Yes. I find modern DTP does that too. More time spent googling InDesign Arcania that actually in the document, and finding out what it doesn’t like importing. It’s made the stuff that took hours with a pasteboard take seconds, and the stuff which took seconds take hours. But a professional shouldn’t need to google the arcania, and even some of the stuff you mention doesn’t come up in my hypothetical (no ones cropping anything, or worrying about adjusting colour for print, because that shits been done back when the art was printed out for approval way back, done by the artist.)

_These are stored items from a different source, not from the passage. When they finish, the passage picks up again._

First-principles data

DD-r2SCANH with spin-orbit coupling predicts that Cu3POSe3 (Cm) has a DD-r²SCANH direct–fundamental gap difference E$_g$,dir − E$_g$ of 0.22 eV.

DD-r2SCANH with spin-orbit coupling predicts that Ca$_3$CdSe$_4$ (I4/mmm, No. 139) has a DD-r²SCANH direct–fundamental gap difference E$_g$,dir − E$_g$ of 0.10 eV.

DD-r2SCANH with spin-orbit coupling predicts that Cd$_3$STe$_2$ (P3m1, No. 156) has a DD-r²SCANH direct–fundamental gap difference E$_g$,dir − E$_g$ of 0.00 eV.

DD-r2SCANH predicts that 4H-CSi (P6$_3$mc, No. 186) has a DD-r²SCANH direct–fundamental gap difference E$_g$,dir − E$_g$ of 1.24 eV.

DD-r2SCANH with spin-orbit coupling predicts that O$_{12}$Te$_2$Ti$_3$ (P312, No. 149) has a DD-r²SCANH direct–fundamental gap difference E$_g$,dir − E$_g$ of 0.02 eV.

DD-r2SCANH with spin-orbit coupling gives Bi$_2$Ga$_3$La$_3$O$_{12}$ (Ia$\bar{3}$d, No. 230) a DD-r²SCANH direct–fundamental gap difference E$_g$,dir − E$_g$ of 0.00 eV.

DD-r2SCANH with spin-orbit coupling predicts that F$_4$Pb$_2$SeZn (Imm2, No. 44) has a DD-r²SCANH direct–fundamental gap difference E$_g$,dir − E$_g$ of 0.00 eV.

DD-r2SCANH with spin-orbit coupling predicts that As$_2$O$_7$Zn$_2$ (P2$_1$/c, No. 14) has a DD-r²SCANH direct–fundamental gap difference E$_g$,dir − E$_g$ of 0.05 eV.

DD-r2SCANH predicts that LiSe$_2$Tb (R$\bar{3}$m, No. 166) (remark: 4f levels left out) has a DD-r²SCANH direct–fundamental gap difference E$_g$,dir − E$_g$ of 1.20 eV.

DD-r2SCANH with spin-orbit coupling predicts that O$_6$TiZr$_2$ (P4$_2$/mnm, No. 136) has a DD-r²SCANH direct–fundamental gap difference E$_g$,dir − E$_g$ of 0.07 eV.

DD-r2SCANH with spin-orbit coupling gives AgCu$_2$KNa$_2$P$_2$ (P2/c, No. 13) a DD-r²SCANH direct–fundamental gap difference E$_g$,dir − E$_g$ of 0.03 eV.

DD-r2SCANH with spin-orbit coupling predicts that C$_2$N$_2$Si$_3$Zn (P$\bar{4}$m2, No. 115) has a DD-r²SCANH direct–fundamental gap difference E$_g$,dir − E$_g$ of 0.13 eV.

DD-r2SCANH with spin-orbit coupling gives Br$_2$GeSb$_2$ (P$\bar{3}$m1, No. 164) a DD-r²SCANH direct–fundamental gap difference E$_g$,dir − E$_g$ of 0.00 eV.

DD-r2SCANH gives Sc2Ti5O13 (Cmcm) a DD-r²SCANH direct–fundamental gap difference E$_g$,dir − E$_g$ of 0.18 eV.

DD-r2SCANH with spin-orbit coupling predicts that I$_7$In$_2$K$_2$RbTl$_2$ (I4/mmm, No. 139) has a DD-r²SCANH direct–fundamental gap difference E$_g$,dir − E$_g$ of 0.00 eV.

DD-r2SCANH with spin-orbit coupling gives Cl$_4$HgLi$_2$ (Imma, No. 74) a DD-r²SCANH direct–fundamental gap difference E$_g$,dir − E$_g$ of 0.00 eV.

DD-r2SCANH with spin-orbit coupling predicts that BaSrO2 (R-3m) has a DD-r²SCANH direct–fundamental gap difference E$_g$,dir − E$_g$ of 0.00 eV.

DD-r2SCANH with spin-orbit coupling gives O$_6$Te$_2$Zr (P2$_1$/c, No. 14) a DD-r²SCANH direct–fundamental gap difference E$_g$,dir − E$_g$ of 0.00 eV.

DD-r2SCANH gives CaO$_5$Ti$_2$ (Pnma, No. 62) a DD-r²SCANH direct–fundamental gap difference E$_g$,dir − E$_g$ of 0.09 eV.

DD-r2SCANH with spin-orbit coupling predicts that AlBiO$_6$W (P2$_1$/c, No. 14) has a DD-r²SCANH direct–fundamental gap difference E$_g$,dir − E$_g$ of 0.09 eV.

DD-r2SCANH with spin-orbit coupling predicts that CdI2-type GeI2 (P-3m1) has a DD-r²SCANH direct–fundamental gap difference E$_g$,dir − E$_g$ of 0.00 eV.

DD-r2SCANH predicts that tetragonal S$_2$Si (I$\bar{4}$2d, No. 122) has a DD-r²SCANH direct–fundamental gap difference E$_g$,dir − E$_g$ of 0.12 eV.

DD-r2SCANH with spin-orbit coupling predicts that cubic CsLiMoO$_4$ has a DD-r²SCANH direct–fundamental gap difference E$_g$,dir − E$_g$ of 0.00 eV.

DD-r2SCANH with spin-orbit coupling predicts that Zn2Ti3O8 (P63mc) has a DD-r²SCANH direct–fundamental gap difference E$_g$,dir − E$_g$ of 0.07 eV.

DD-r2SCANH with spin-orbit coupling predicts that melilite-type Ca$_2$Ge$_2$O$_7$Zn has a DD-r²SCANH direct–fundamental gap difference E$_g$,dir − E$_g$ of 0.00 eV.

DD-r2SCANH with spin-orbit coupling gives F$_4$RbSc (Cmcm, No. 63) a DD-r²SCANH direct–fundamental gap difference E$_g$,dir − E$_g$ of 0.02 eV.

DD-r2SCANH with spin-orbit coupling gives O$_6$Tl$_2$W (P321, No. 150) a DD-r²SCANH direct–fundamental gap difference E$_g$,dir − E$_g$ of 0.00 eV.

DD-r2SCANH predicts that B$_{12}$C$_2$Mg (Imma, No. 74) has a DD-r²SCANH direct–fundamental gap difference E$_g$,dir − E$_g$ of 0.19 eV.

DD-r2SCANH with spin-orbit coupling gives GaLiO$_4$Zn$_2$ (I$\bar{4}$, No. 82) a DD-r²SCANH direct–fundamental gap difference E$_g$,dir − E$_g$ of 0.00 eV.

DD-r2SCANH with spin-orbit coupling predicts that BaYCuSe3 (Pnma) has a DD-r²SCANH direct–fundamental gap difference E$_g$,dir − E$_g$ of 0.00 eV.

DD-r2SCANH with spin-orbit coupling predicts that AlIn$_3$S$_6$ (R3, No. 146) has a DD-r²SCANH direct–fundamental gap difference E$_g$,dir − E$_g$ of 0.18 eV.

DD-r2SCANH with spin-orbit coupling gives Hg$_2$O$_7$Ta$_2$ (Fd$\bar{3}$m, No. 227) a DD-r²SCANH direct–fundamental gap difference E$_g$,dir − E$_g$ of 0.58 eV.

{"compound": "PbGeTeO6", "space_group": "P312", "method": "MGGAC", "hole mass (harmonic mean over directions) [m_e]": 0.650}
{"compound": "BaBiAsB2O7", "space_group": "R3", "method": "MS-PBEl", "hole mass (harmonic mean over directions) [m_e]": 1.772}
{"compound": "As4S5", "space_group": "P21", "method": "TASK", "hole mass (harmonic mean over directions) [m_e]": 1.400}
{"compound": "GeSnS3Se", "space_group": "Pm", "method": "rVV10", "remark": "doubtful: the gap is so narrow that the bands may be inverted", "hole mass (harmonic mean over directions) [m_e]": 0.601}
{"compound": "Mg2Se3S", "space_group": "Pm", "method": "DFT (r2SCAN)", "remark": "doubtful", "hole mass (harmonic mean over directions) [m_e]": 0.583}
{"compound": "CsAgTe", "space_group": "P63/mmc", "method": "LDA+SOC", "remark": "doubtful: the gap is so narrow that the bands may be inverted", "hole mass (harmonic mean over directions) [m_e]": 0.064}
{"compound": "Rb2HfCl6", "space_group": "P-3m1", "method": "DFT (LDA)", "remark": "doubtful", "hole mass (harmonic mean over directions) [m_e]": 1.696}
{"compound": "BaCaZnS3", "space_group": "Cmcm", "method": "DFT-PBEsol", "hole mass (harmonic mean over directions) [m_e]": 0.574}
{"compound": "RbLiPtF6", "space_group": "P312", "method": "SOGGA", "remark": "doubtful", "hole mass (harmonic mean over directions) [m_e]": 6.506}
{"compound": "ZnCd3SSe2Te", "space_group": "P1", "method": "DFT-PBEsol", "hole mass (harmonic mean over directions) [m_e]": 0.183, "shear modulus (Hill average) [GPa]": 17.90, "Young's modulus (Hill average) [GPa]": 48.32, "highest zone-centre vibration of the computed cell [cm⁻¹]": 279.1, "energy of mixing from Zn4SSe2Te and Cd4SSe2Te in the I-4 structure [meV/atom]": 3.570, "Poisson's ratio (Hill average)": 0.350}
{"compound": "SrNa2SiS3Se", "space_group": "Cm", "method": "DFT-PBEsol", "hole mass (harmonic mean over directions) [m_e]": 1.085, "shear modulus (Hill average) [GPa]": 18.14, "Young's modulus (Hill average) [GPa]": 44.87, "Poisson's ratio (Hill average)": 0.237, "longitudinal speed of sound in a polycrystal [km/s]": 4.103}
{"compound": "Ca2CdZnSe4", "space_group": "R3m", "method": "DFT (LDA)", "hole mass (harmonic mean over directions) [m_e]": 0.430}
{"compound": "Sr2IrH5", "space_group": "I4mm", "method": "DFT-PBEsol", "hole mass (harmonic mean over directions) [m_e]": 1.139, "shear modulus (Hill average) [GPa]": 29.29, "Young's modulus (Hill average) [GPa]": 72.62, "elastic constant C11 [GPa]": 78.49, "elastic constant C12 [GPa]": 33.90}
{"compound": "MgLi2TiSe4", "space_group": "I-4", "method": "hybrid DFT (HSE06)", "hole mass (harmonic mean over directions) [m_e]": 1.134}
{"compound": "KGeSb", "space_group": "P63mc", "method": "DFT (r2SCAN)", "hole mass (harmonic mean over directions) [m_e]": 0.292}
{"compound": "MoTlOCl4", "space_group": "C2", "method": "DFT (r2SCAN)", "hole mass (harmonic mean over directions) [m_e]": 1.098, "largest spin moment on one atom [μB]": 0.467}
{"compound": "B4AsP3", "space_group": "Cm", "method": "DFT (LDA)", "hole mass (harmonic mean over directions) [m_e]": 0.358, "energy of mixing from BP and BAs in the P63mc structure [meV/atom]": 12.22}
{"compound": "In4AlSb5", "space_group": "I-4", "method": "AK13", "hole mass (harmonic mean over directions) [m_e]": 0.114}
{"compound": "KAg2PO4", "space_group": "I-42m", "method": "r2SCAN+D4", "hole mass (harmonic mean over directions) [m_e]": 1.116}
{"compound": "Hf2ZrS4Se2", "space_group": "P3m1", "method": "rVV10", "hole mass (harmonic mean over directions) [m_e]": 0.310, "shear modulus (Hill average) [GPa]": 24.14, "Young's modulus (Hill average) [GPa]": 59.83, "elastic constant C11 [GPa]": 127.4, "elastic constant C12 [GPa]": 26.62}
{"compound": "LuMgPO", "space_group": "R-3m", "method": "DFT (r2SCAN)", "hole mass (harmonic mean over directions) [m_e]": 0.616}
{"compound": "AgCuZnSiTe3Se", "space_group": "P1", "method": "DFT (LDA)", "hole mass (harmonic mean over directions) [m_e]": 0.166, "energy of mixing from AgCuZnSiSe4 and AgCuZnSiTe4 in the I-4 structure [meV/atom]": 10.12}
{"compound": "LiMgP", "space_group": "P63mc", "method": "DFT (r2SCAN)", "hole mass (harmonic mean over directions) [m_e]": 0.527}
{"compound": "AgGaSnO4", "space_group": "I-4", "method": "vdW-DF3-opt1", "remark": "doubtful", "hole mass (harmonic mean over directions) [m_e]": 2.820}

The justification stuff and all that takes seconds, and worst case, you just don’t stick the picture there (your run of the mill art book isn’t going for fancy effects and text wraps, it has one job, two if it’s text heavy.) This isn’t for fighting with Future publishing for design cred (EDGE is always gonna win that one. Except when they get some awful art in.) it’s not reinventing the wheel. Since we are talking about the new enterprise, think about the Ships Of The Line book. It’s that annoying to shelves widescreen format, but it’s text on one page, picture the next. Nice little graphic doohickey by the title and a page number. Yeah. Decision making (I think the angle on the doohickey is too acute says editor. Artist changes it in a second and waits two hours for the email back saying they are throwing out the doohickey, and can he spend some time making it look like TNG LCARS doohickey. Which his software hates doing with its built in drawing tools so it takes three hours to draw an oval and fill it the same black as its outline........) is the lengthy and annoying part. Assuming that isn’t there (John Eaves say, has permission to self-publish his design work. So he’s got the whole creative suite sitting there, pops open InDesign and of he goes.) then the actual process, basically scrapbooking with a laptop, is all I am talking about timewise. Let’s assume the printers aren’t dicks about file formats, and nothing falls off the page...why is that months? Or even weeks?
I think it comes down to the plumbing joke, but also down to time is money. That’s why, much as I bloody hate it, Fiver is gonna mess the market up. It also comes down to Scottys engineering estimates I think.